In a broadside aimed at EU economic commissioner Olli Rehn, Swoboda said the Rehn should "never have agreed to the attack on the deposits below €100,000, it has destroyed confidence and trust."

The first bailout model, rejected by Cypriot MPs, was to see seizures of money from small savers also despite EU laws saying deposits below €100,000 are sacrosanct even if a bank is going bust.

For his part, Guy Verhofstadt, the Belgian leader of the Liberal group, called on MEPs to set up a committee of inquiry into the Cypriot bailout talks.

"What went wrong in the Eurogroup? Who proposed the levy on small depositors," he asked, referring to the club of euro-using countries' finance ministers chaired by Dutchman Jeroen Dijsselbloem.

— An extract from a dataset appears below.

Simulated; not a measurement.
{"series": "Adatoms on Ru(0001) with Si in a quarter of its top layer", "what_changes": "the adatom", "about": "These values are gathered from the members' own records, and the series may have further members that aren't given here. A pair of members is compared in the methods that have both. The methods disagree on it if two put it in opposite orders, each by more than any stated margin, and it's otherwise too close to tell if one is within that margin. Signs are counted likewise. A percentage is null where the mean size is within the margin. Agreement between methods doesn't show that they're right.", "quantities": [{"quantity": "barrier for hopping, in the easiest direction, in eV", "methods_and_checks": ["Plane-wave PAW in the DFT code. Sites and paths were searched on a learned potential that was corrected to each member's first method, and were converged in every semilocal one, while any hybrid's values are single points. A barrier for hopping is the highest saddle on the lowest route that was found from the adatom's lowest site to a copy of it, less that site's energy. On flat faces, mostly of metals, r²SCAN+rVV10's barriers have a median error of 28% against 84 measurements, which misses our mark of 20%. No strained, capped, alloyed or partly covered metal was among them."], "members": [{"member": "Co", "note": "Its own record lists a doubt.", "PBEsol": 0.552, "r²SCAN+rVV10": 0.288, "RPBE": 0.457}, {"member": "Cu", "note": "Its own record lists a doubt.", "PBEsol": 0.197, "r²SCAN+rVV10": 0.173, "RPBE": 0.153}, {"member": "Mo", "note": "Its own record lists a doubt.", "PBEsol": 0.594, "r²SCAN+rVV10": 0.579, "RPBE": 0.573}, {"member": "Ru", "note": "Its own record lists a doubt.", "PBEsol": 1.015, "r²SCAN+rVV10": 0.952, "RPBE": 0.962}, {"member": "W", "note": "Its own record lists a doubt.", "PBEsol": 0.674, "r²SCAN+rVV10": 0.635, "RPBE": 0.624}], "agreement": {"margin": 0.02, "all methods": {"on_each_member's_sign": {"agree": 5, "disagree": 0}, "on_each_pair's_order": {"agree": 10, "disagree": 0}}, "r²SCAN+rVV10 against PBEsol": {"on_each_member's_sign": {"agree": 5, "disagree": 0}, "on_each_pair's_order": {"agree": 10, "disagree": 0}, "mean_difference": -0.081, "mean_absolute_difference_as_percent_of_the_mean_size": 13.4, "mean_absolute_difference_in_changes_between_members_as_percent_of_their_mean_size": 30.5}, "RPBE against PBEsol": {"on_each_member's_sign": {"agree": 5, "disagree": 0}, "on_each_pair's_order": {"agree": 10, "disagree": 0}, "mean_difference": -0.0526, "mean_absolute_difference_as_percent_of_the_mean_size": 8.7, "mean_absolute_difference_in_changes_between_members_as_percent_of_their_mean_size": 8.9}}}, {"quantity": "barrier for exchange with a surface atom, in eV", "methods_and_checks": ["Plane-wave PAW in the DFT code. Sites and paths were searched on a learned potential that was corrected to each member's first method, and were converged in every semilocal one, while any hybrid's values are single points. In an exchange the adatom takes a surface atom's place, and that atom becomes the adatom. On flat faces, mostly of metals, r²SCAN+rVV10's barriers have a median error of 28% against 84 measurements, which misses our mark of 20%. No strained, capped, alloyed or partly covered metal was among them."], "members": [{"member": "Co", "note": "Its own record lists a doubt.", "PBEsol": 0.605, "r²SCAN+rVV10": 0.907, "RPBE": 0.639}, {"member": "Ru", "note": "Its own record lists a doubt.", "PBEsol": 1.072, "r²SCAN+rVV10": 1.077, "RPBE": 1.008}, {"member": "W", "note": "Its own record lists a doubt.", "PBEsol": 0.787, "r²SCAN+rVV10": 0.692, "RPBE": 0.553}], "agreement": {"margin": 0.02, "all methods": {"on_each_member's_sign": {"agree": 3, "disagree": 0}, "on_each_pair's_order": {"agree": 2, "disagree": 1}}, "r²SCAN+rVV10 against PBEsol": {"on_each_member's_sign": {"agree": 3, "disagree": 0}, "on_each_pair's_order": {"agree": 2, "disagree": 1}, "mean_difference": 0.0707, "mean_absolute_difference_as_percent_of_the_mean_size": 16.3, "mean_absolute_difference_in_changes_between_members_as_percent_of_their_mean_size": 85.0}, "RPBE against PBEsol": {"on_each_member's_sign": {"agree": 3, "disagree": 0}, "on_each_pair's_order": {"agree": 2, "disagree": 1}, "mean_difference": -0.088, "mean_absolute_difference_as_percent_of_the_mean_size": 13.5, "mean_absolute_difference_in_changes_between_members_as_percent_of_their_mean_size": 57.4}}}, {"quantity": "adsorption energy, in eV", "methods_and_checks": ["Plane-wave PAW in the DFT code. Sites and paths were searched on a learned potential that was corrected to each member's first method, and were converged in every semilocal one, while any hybrid's values are single points. An adsorption energy is from the clean slab and the free atom, and is negative where the atom binds. Against 26 measured adsorption energies of metal atoms, nearly all on metals, r²SCAN+rVV10's median error is 26% (0.53 eV; always guessing the measured median gives 15%), and it binds too strongly in 21. That misses our mark of 10%."], "members": [{"member": "Co", "note": "Its own record lists a doubt.", "PBEsol": -4.759, "r²SCAN+rVV10": -3.789, "RPBE": -3.511}, {"member": "Cu", "note": "Its own record lists a doubt.", "PBEsol": -3.407, "r²SCAN+rVV10": -3.349, "RPBE": -2.607}, {"member": "Mo", "note": "Its own record lists a doubt.", "PBEsol": -5.781, "r²SCAN+rVV10": -4.553, "RPBE": -4.547}, {"member": "Ru", "note": "Its own record lists a doubt.", "PBEsol": -6.453, "r²SCAN+rVV10": -5.323, "RPBE": -5.023}, {"member": "W", "note": "Its own record lists a doubt.", "PBEsol": -7.187, "r²SCAN+rVV10": -6.156, "RPBE": -5.893}], "agreement": {"margin": 0.02, "all methods": {"on_each_member's_sign": {"agree": 5, "disagree": 0}, "on_each_pair's_order": {"agree": 10, "disagree": 0}}, "r²SCAN+rVV10 against PBEsol": {"on_each_member's_sign": {"agree": 5, "disagree": 0}, "on_each_pair's_order": {"agree": 10, "disagree": 0}, "mean_difference": 0.883, "mean_absolute_difference_as_percent_of_the_mean_size": 16.0, "mean_absolute_difference_in_changes_between_members_as_percent_of_their_mean_size": 27.0}, "RPBE against PBEsol": {"on_each_member's_sign": {"agree": 5, "disagree": 0}, "on_each_pair's_order": {"agree": 10, "disagree": 0}, "mean_difference": 1.2, "mean_absolute_difference_as_percent_of_the_mean_size": 21.8, "mean_absolute_difference_in_changes_between_members_as_percent_of_their_mean_size": 14.3}}}]}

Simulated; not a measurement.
{"formula": "Y3NiAl3", "space_group": "C2/m", "property": "relaxed structure and formation energy", "method": {"name": "r²SCAN", "program": "dft", "known_error": "On alloys and other crystals with few anions or none in our tests, it missed measured formation enthalpies by 0.05 eV per atom and volumes by 1.5% on average. Its competing phases and elements may have used any of our builds. Put on one zero, their energies agreed within 0.13 meV per atom in nine of ten, but about one magnetic run in fifty ended in another state."}, "notes": ["A learned potential took the relaxation's first steps, and DFT finished it. No distortion of lower symmetry was looked for, except any that an order of spins or orbitals brings, so the crystal may be unstable against one.", "The hull is built from a list of measured and predicted phases of these elements, in the same method. Most of those were relaxed by a learned potential and then loosely by DFT, which in a few left the potential's cell as it was.", "In our tests the cohesive energies of 22 transition metals missed by 0.4 eV per atom on average, and a compound carries its elements' errors in proportion.", "The states at the Fermi level are averaged over about 0.1 eV.", "A label such as Y1 counts that element's sites, in the structure's order.", "The formation energy is relative to hcp Y (ferromagnetic in r²SCAN, unlike the real metal; the moments lower that metal by about 40 meV per Y atom), ferromagnetic fcc Ni and fcc Al.", "Our list of phases has no other structure of this formula, so none was compared."], "caution": "Some of these results are doubtful; see the notes after them.", "values": {"formation_energy_eV_per_atom": -0.49, "energy_above_hull_meV_per_atom": 46, "cohesive_energy_eV_per_atom": 4.46, "band_gap_eV": 0.0, "states_at_fermi_level_per_eV_per_atom": 0.7, "unenhanced_sommerfeld_coefficient_mJ_per_K2_per_mol_of_atoms": 1.65, "density_g_per_cm3": 4.33, "volume_Å3_per_atom": 22.27, "magnetic_order": "antiferromagnetic", "kind_of_order_is_decided_in_this_method": false, "net_moment_μB_per_formula_unit": 0.0, "dimensions_of_bonding": 3, "is_polar": false, "nearest_neighbours_Å": {"Ni–Al": 2.4, "Al–Al": 2.7, "Y–Ni": 2.9, "Y–Al": 3.05}, "neighbours": {"Y1": "3 Ni (2 at 2.97 and 1 at 3.40 Å), 7 Al at 3.05 to 3.43 Å and 6 Y at 3.52 to 3.85 Å", "Y2": "7 Al at 3.08 to 3.16 Å and 6 Y (2 at 3.69, 2 at 3.77 and 2 at 3.84 Å)", "Y3": "2 Ni at 2.90 Å, 6 Al at 3.09 to 3.24 Å and 7 Y at 3.76 to 3.85 Å", "Ni": "4 Al (2 at 2.40 and 2 at 2.54 Å) and 5 Y (2 at 2.90, 2 at 2.97 and 1 at 3.40 Å)", "Al1": "3 Ni (2 at 2.40 and 1 at 2.54 Å), 2 Al at 2.86 Å and 6 Y at 3.13 to 3.43 Å", "Al2": "2 Al at 2.70 and 2.71 Å (111° apart) and 7 Y (2 at 3.10, 2 at 3.15 and 3 at 3.16 Å)", "Al3": "1 Ni at 2.54 Å, 1 Al at 2.70 Å (Ni–Al–Al 110°) and 7 Y at 3.05 to 3.24 Å"}, "shortest_distances_of_other_pairs_Å": {"Ni–Ni": 3.84}, "lowest_mixture_of_other_formulas": [{"formula": "YNiAl2", "space_group": "Cmcm", "share_of_atoms": 0.519, "formation_energy_eV_per_atom": -0.681, "structure_is_from": "the Materials Project"}, {"formula": "Y3Al2", "space_group": "I4/mcm", "share_of_atoms": 0.325, "formation_energy_eV_per_atom": -0.4, "structure_is_by_analogy": true}, {"formula": "Y8NiAl3", "space_group": "P6_3mc", "share_of_atoms": 0.156, "formation_energy_eV_per_atom": -0.332, "structure_is_by_analogy": true}], "energy_above_that_mixture_meV_per_atom": 46}, "structure": {"cell": {"a": 11.326, "b": 3.839, "c": 15.035, "beta": 107.44}, "sites": [["Y", "4i", 0.0182, 0, 0.3879], ["Y", "4i", 0.1211, 0, 0.9215], ["Y", "4i", 0.2437, 0, 0.2406], ["Ni", "4i", 0.2863, 0, 0.6228], ["Al", "4i", 0.3151, 0, 0.4619], ["Al", "4i", 0.4004, 0, 0.9226], ["Al", "4i", 0.4734, 0, 0.7676]], "relaxed_in": "r²SCAN", "before_relaxation": {"source": "a calculated one from the Alexandria database", "space_group": "C2/m", "cell": {"a": 11.419, "b": 3.745, "c": 15.231, "beta": 106.46}, "sites": [["Y", "4i", 0.0159, 0, 0.3875], ["Y", "4i", 0.1256, 0, 0.922], ["Y", "4i", 0.2413, 0, 0.2412], ["Ni", "4i", 0.2959, 0, 0.6261], ["Al", "4i", 0.3162, 0, 0.4613], ["Al", "4i", 0.4026, 0, 0.9234], ["Al", "4i", 0.4801, 0, 0.7705]]}}, "notes_on_the_results": {"notes": ["The relaxed crystal is itself among the listed phases, one from Alexandria.", "The magnetic order is undecided, since the lowest states are too close to rank with confidence. DFT often gives a metal weak moments that the real one lacks, so this one's may not be real."]}, "run_times": {"relaxation_and_ground_state": ["The learned potential PET-OMat, first guess at the structure, which DFT may not use (14 atoms): 8 s on 4 vCPUs (AMD EPYC).", "r²SCAN single point, 2 runs (14 atoms): 19 s (120 k-points, light settings) and 31 s (36 k-points, spin-polarised) on 4 vCPUs (AMD EPYC).", "r²SCAN single point, 19 runs: from 10 s (14 atoms, 120 k-points, spin-polarised, light settings) to 1.7 min (28 atoms, 60 k-points, spin-polarised, light settings) on 16 vCPUs (AMD EPYC), summing to 15 min.", "r²SCAN relaxation, 2 runs (14 atoms, 144 k-points): 17 s (5 steps) and 48 s (spin-polarised, 6 steps) on 16 vCPUs (AMD EPYC).", "r²SCAN single point with band energies (28 atoms, 196 k-points, bands at 128 k-points, spin-polarised): 2.8 min on 16 vCPUs (AMD EPYC).", "Together these used 5.2 vCPU-hours."]}}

Eurozone finance ministers signed off of the final-model rescue package in Dublin last week, with the EU and IMF to loan €10 billion and Cyprus expected to raise additional funds of up to €13 billion through the levy on wealthy savers, as well as privatisations and cuts to public spending.

The first tranche of cash to the Mediterranean Island is expected to be paid out in mid-May.

Defending the deal, Rehn told MEPs on Wednesday the bailout package would "enable Cyprus to avoid a disorderly default." He added that leaders had "had to find unique solutions to exceptional problems … under enormous time pressure."

Dijsselbloem also came in for criticism.

The spokesman for the centre-right EPP group, Jean Paul Gauzes, described Dijsselbloem's handling of the bailout negotiations as a "fiasco."

He added that "the Eurogroup's communication was [also] very poor," with bits of news leaking out and with Dijsselbloem making statements to press that he later took back or "clarified."

For her part, the Irish European affairs minister Lucinda Creighton, speaking for the EU presidency, described the Cypriot situation as "extremely regrettable" and "the human consequences are the most regrettable of all."

She added that what happened on Cyprus "was and is exceptional."